§ Explore the material
1 – List every part of the word oriented format that the forum thread gives a size in bits for, along with that size.
2 – According to the forum thread, what signals the end of data in the word oriented format?

§ Source document
* * * * * * *

Anyone up for an ASM coding competition? - Page 27

ross · 16 April 2017, 17:44

Quote:

Originally Posted by paraj

After spending way too much time on this silly project, I think I'm finally done creating odd LZ-variants

And this might actually be useful for situations where larger packers won't fit (I'm telling myself...)

Playing around with various parameters, I've settled on the following word oriented format: 16-bits of control/mode bits (MSB->LSB, 1=literal 0=match). Literals are 16-bit and matches are coded with 11-bits for the offset, 5 bits for length-1. A zero match word signals end of data).

42-byte inner loop can't quite match the best of Ross', but the extra instructions gave improvements on my test data. Of course adding more instructions gave better results, but this is what I ended up with.

* * * * * * *

§ Dataset extract
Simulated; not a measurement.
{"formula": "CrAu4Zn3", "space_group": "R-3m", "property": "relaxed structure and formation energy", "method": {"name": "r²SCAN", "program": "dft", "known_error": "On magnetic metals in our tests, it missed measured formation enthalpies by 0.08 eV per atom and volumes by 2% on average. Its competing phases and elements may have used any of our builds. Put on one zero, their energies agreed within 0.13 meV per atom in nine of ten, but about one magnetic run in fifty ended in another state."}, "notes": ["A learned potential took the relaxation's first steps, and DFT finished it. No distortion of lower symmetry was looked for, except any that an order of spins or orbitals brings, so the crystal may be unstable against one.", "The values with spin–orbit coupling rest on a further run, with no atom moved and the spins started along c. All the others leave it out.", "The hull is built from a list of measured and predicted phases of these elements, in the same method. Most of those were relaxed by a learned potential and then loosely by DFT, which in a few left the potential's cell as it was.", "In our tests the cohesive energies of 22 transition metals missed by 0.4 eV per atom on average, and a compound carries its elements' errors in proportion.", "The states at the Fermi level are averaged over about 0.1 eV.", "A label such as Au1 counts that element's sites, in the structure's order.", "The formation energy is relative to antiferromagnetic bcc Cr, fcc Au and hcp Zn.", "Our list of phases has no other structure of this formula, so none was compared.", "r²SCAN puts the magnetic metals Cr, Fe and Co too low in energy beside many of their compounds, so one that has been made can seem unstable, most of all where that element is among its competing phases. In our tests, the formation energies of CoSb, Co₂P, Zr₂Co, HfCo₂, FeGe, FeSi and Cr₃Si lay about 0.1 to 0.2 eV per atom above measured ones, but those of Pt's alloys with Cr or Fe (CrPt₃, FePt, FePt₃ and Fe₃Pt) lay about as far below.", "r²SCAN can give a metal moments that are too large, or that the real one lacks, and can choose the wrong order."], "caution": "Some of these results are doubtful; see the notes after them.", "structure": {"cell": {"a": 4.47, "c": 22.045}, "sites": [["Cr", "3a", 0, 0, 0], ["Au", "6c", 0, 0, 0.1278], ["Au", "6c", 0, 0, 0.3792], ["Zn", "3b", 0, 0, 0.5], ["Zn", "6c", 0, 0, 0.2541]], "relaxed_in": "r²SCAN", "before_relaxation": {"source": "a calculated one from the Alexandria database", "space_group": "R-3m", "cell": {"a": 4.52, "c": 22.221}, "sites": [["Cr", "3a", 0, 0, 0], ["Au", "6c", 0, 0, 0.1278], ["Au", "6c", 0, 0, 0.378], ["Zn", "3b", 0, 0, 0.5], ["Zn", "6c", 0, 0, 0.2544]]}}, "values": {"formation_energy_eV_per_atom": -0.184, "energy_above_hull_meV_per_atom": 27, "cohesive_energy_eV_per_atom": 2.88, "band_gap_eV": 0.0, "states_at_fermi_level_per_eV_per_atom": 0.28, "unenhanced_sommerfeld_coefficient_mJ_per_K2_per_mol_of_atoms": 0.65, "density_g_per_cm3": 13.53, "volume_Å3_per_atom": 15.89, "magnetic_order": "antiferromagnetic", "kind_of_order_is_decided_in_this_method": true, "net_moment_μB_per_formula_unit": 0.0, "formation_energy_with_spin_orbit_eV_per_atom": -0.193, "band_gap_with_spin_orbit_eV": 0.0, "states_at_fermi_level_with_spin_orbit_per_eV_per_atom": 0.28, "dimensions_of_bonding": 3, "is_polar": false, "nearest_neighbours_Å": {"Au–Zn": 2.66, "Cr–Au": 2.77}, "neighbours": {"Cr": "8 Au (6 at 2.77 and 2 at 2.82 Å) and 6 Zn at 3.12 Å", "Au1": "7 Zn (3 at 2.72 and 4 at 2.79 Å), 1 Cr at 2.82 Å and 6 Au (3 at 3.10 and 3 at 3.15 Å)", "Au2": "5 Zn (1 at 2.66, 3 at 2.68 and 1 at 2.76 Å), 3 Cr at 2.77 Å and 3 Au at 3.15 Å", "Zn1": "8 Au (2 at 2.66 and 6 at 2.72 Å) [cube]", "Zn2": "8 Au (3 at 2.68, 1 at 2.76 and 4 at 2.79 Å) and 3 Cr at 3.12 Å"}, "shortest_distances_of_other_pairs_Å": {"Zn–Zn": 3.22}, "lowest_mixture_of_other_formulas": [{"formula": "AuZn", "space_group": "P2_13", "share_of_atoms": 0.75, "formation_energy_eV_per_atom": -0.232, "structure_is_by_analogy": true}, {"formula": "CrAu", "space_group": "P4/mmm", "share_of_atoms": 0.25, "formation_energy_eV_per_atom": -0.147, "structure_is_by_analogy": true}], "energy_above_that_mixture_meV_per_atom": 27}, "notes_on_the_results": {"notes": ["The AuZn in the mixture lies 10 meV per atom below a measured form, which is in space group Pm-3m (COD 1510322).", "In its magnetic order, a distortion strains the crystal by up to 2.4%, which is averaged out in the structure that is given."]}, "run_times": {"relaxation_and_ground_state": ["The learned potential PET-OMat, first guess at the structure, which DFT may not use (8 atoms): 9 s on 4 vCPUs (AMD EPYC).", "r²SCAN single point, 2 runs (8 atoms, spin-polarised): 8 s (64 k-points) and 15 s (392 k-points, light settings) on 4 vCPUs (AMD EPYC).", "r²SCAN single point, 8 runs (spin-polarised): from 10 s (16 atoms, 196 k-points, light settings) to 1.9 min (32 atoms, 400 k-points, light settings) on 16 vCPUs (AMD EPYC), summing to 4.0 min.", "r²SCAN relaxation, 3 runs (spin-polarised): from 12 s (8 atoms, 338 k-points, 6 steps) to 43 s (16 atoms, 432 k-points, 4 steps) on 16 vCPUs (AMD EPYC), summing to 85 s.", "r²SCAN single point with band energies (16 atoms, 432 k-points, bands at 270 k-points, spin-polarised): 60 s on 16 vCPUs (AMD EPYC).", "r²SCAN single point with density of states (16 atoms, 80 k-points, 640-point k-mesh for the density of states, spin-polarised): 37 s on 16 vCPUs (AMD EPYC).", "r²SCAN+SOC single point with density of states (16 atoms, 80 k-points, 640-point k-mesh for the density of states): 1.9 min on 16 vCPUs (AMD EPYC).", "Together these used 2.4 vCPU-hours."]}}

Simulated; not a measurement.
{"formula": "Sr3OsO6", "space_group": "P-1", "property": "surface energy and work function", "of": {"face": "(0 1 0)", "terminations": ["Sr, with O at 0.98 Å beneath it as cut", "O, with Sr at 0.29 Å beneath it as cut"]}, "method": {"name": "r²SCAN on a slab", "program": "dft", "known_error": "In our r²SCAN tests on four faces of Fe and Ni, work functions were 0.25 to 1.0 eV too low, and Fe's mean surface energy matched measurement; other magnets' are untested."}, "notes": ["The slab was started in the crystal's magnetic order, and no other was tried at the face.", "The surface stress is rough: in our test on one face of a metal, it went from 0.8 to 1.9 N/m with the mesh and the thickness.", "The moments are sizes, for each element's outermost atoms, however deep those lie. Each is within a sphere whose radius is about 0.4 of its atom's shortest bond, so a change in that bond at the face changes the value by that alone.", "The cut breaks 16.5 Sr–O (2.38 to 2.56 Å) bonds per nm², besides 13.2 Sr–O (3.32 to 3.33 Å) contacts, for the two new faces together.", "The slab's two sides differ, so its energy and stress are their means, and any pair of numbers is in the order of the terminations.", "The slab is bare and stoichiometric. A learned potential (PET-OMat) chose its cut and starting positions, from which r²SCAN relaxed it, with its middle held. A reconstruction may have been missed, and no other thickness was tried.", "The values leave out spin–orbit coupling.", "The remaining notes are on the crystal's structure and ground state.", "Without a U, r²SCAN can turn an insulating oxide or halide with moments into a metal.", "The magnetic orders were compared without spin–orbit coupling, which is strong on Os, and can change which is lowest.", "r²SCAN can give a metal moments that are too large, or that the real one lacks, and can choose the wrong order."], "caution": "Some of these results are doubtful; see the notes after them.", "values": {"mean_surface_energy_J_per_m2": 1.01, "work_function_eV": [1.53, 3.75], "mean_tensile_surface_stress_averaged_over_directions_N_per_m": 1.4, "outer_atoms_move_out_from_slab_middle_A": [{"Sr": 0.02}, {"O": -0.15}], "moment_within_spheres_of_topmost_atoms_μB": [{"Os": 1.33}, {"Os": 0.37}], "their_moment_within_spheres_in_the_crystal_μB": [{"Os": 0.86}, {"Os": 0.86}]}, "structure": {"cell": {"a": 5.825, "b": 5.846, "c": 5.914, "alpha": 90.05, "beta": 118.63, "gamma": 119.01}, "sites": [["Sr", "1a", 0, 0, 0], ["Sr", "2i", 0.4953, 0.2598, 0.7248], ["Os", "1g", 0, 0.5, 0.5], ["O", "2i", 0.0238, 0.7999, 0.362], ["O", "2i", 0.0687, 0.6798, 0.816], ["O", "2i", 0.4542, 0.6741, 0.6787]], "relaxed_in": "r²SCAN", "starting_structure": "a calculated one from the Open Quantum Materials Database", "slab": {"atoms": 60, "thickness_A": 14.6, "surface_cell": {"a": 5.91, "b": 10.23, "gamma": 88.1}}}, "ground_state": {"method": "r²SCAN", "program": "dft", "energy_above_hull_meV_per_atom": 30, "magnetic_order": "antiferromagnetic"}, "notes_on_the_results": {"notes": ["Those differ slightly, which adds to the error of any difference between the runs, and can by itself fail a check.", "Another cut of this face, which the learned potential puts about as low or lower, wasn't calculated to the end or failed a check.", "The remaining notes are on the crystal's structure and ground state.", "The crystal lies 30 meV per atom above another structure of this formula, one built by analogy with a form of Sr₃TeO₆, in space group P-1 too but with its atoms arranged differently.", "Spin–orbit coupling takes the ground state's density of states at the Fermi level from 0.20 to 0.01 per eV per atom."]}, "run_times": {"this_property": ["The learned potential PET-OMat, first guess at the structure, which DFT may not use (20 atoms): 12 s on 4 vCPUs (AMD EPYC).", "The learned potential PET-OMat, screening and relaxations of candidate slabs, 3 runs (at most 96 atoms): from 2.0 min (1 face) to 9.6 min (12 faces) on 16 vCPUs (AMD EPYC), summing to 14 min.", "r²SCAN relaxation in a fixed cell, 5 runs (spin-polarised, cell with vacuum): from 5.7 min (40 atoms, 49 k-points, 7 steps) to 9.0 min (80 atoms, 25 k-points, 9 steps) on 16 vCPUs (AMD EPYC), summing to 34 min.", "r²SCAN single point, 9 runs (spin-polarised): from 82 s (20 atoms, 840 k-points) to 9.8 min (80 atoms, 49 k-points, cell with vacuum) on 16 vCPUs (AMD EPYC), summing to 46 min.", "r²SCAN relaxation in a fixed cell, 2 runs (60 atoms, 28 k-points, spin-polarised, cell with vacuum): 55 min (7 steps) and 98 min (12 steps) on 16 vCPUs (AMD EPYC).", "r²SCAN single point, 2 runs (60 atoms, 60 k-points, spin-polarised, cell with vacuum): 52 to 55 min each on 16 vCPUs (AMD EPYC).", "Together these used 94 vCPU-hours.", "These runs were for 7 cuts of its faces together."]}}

* * * * * * *

§ Answers below
1 –
Control/mode bits: 16 bits
Literals: 16 bits
Offset of a match: 11 bits
Length-1 of a match: 5 bits

2 – A zero match word signals the end of data.